How many lines in the data that follows contain the word "effective"? Only that number is needed.

[Stored items]
[Start of section]

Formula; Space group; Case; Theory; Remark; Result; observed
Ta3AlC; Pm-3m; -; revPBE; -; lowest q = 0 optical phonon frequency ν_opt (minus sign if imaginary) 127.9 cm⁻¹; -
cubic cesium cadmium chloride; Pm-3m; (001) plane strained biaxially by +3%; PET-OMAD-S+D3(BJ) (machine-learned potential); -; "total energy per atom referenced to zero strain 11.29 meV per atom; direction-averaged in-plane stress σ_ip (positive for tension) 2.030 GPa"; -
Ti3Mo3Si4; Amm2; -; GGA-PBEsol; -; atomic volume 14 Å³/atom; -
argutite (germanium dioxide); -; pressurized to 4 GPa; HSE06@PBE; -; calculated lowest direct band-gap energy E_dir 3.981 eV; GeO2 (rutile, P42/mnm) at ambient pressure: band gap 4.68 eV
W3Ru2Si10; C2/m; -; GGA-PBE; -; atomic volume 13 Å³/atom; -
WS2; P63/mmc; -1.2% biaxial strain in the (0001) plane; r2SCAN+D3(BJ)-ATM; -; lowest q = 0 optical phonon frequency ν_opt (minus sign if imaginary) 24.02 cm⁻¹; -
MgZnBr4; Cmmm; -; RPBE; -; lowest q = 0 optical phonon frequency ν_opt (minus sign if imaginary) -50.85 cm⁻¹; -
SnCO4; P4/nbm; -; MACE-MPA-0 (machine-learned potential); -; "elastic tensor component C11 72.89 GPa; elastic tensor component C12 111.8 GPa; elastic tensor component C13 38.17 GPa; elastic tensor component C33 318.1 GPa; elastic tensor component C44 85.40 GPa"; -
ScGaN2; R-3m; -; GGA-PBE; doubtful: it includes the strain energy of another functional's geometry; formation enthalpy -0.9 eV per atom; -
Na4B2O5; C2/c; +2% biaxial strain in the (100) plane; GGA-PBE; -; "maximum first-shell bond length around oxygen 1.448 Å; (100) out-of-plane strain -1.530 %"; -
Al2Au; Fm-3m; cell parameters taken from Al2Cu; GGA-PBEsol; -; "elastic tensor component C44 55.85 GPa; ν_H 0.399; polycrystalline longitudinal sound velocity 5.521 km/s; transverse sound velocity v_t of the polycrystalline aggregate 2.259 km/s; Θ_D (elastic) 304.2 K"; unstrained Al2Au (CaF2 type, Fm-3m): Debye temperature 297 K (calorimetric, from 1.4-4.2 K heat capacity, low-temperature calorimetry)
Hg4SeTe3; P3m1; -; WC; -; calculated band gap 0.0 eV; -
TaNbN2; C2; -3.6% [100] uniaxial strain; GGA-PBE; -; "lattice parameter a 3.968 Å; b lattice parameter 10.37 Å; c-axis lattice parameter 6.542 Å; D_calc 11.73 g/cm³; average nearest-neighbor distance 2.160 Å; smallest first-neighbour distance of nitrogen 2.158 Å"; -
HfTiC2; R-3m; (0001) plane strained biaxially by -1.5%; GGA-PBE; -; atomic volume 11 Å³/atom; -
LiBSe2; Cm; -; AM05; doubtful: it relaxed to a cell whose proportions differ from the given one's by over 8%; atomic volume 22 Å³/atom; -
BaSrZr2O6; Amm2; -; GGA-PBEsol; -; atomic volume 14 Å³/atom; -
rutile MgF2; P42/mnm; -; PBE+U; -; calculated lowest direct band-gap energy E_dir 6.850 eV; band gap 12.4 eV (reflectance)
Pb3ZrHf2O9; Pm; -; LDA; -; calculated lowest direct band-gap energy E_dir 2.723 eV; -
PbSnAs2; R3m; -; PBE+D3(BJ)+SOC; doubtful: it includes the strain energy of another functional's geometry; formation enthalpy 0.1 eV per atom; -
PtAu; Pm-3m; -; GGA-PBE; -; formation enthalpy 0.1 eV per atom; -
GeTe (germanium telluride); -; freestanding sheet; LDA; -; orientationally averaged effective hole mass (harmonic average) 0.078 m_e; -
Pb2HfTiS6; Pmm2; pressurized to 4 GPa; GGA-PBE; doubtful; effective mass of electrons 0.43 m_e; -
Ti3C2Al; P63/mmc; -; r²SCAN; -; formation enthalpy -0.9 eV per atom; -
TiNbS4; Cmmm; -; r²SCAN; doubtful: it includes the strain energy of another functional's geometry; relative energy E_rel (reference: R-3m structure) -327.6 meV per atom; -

[End of section]

◆ Task output
2